WHITE OLEANDER doesn't have any characters. Instead of characters with dialog,
it has a bunch of very talented actors delivering speeches to each other. The
sort of things that they say -- "Loneliness is the human condition." and "Love
humiliates you. Hatred cradles you." -- would make nice contributions for
pretty little compendiums of homilies, but they aren't how human beings
converse.
The story, which stars Michelle Pfeiffer as a murderer named Ingrid Magnussen,
is about people who are prone to dangerously dysfunctional relationships.

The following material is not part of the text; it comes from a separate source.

## In$_2$GaAl$_2$P$_5$ (space group Cm)
GFN1-xTB (tight binding) results
bulk elastic modulus: 71 GPa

Ingrid is a free-spirited and egocentric artist who had a child, Astrid (Alison
Lohman), as the off-spring of one of her disastrous relationships. Now an older
teen, Astrid is busy following in her mother's footsteps when it comes to art
and to guys -- that is until her mother is sent to prison for basically the rest
of her life. Astrid's life then goes into an unbelievable death spiral as she
moves from one ridiculous foster home to another.
In one of Astrid's clichéd abodes, her new temporary mother, Starr (Robin Wright
Penn), is "Bible thumping trailer trash." When Starr isn't lecturing Astrid on
the need for accepting Jesus as her personal savior, she is sleeping with a
married man, drinking, smoking and shooting at Astrid.
Meanwhile back in prison, Ingrid is getting lovelier by the day. She tells her
daughter that the reason for this is, "Prisons are great for me. There's no
hypocrisy here. It's kill or be killed."
The maudlin movie has more acts than you can count. In some of them, Patrick
Fugit, who was so brilliant as the star of ALMOST FAMOUS, appears as a poorly
written character called Paul Trout, a boy who'd love to be Astrid's boyfriend,
but, since Paul is a warm and compassionate person, you know that they won't
really get together until the end, if at all. Fugit is completely wasted in
this nearly vacuous role.
Don't even get me started on all the unbelievable twists in the plot.
WHITE OLEANDER runs 1:49. It is rated PG-13 for "mature thematic elements
concerning dysfunctional relationships, drug content, language, sexuality and
violence" and would acceptable for teenagers.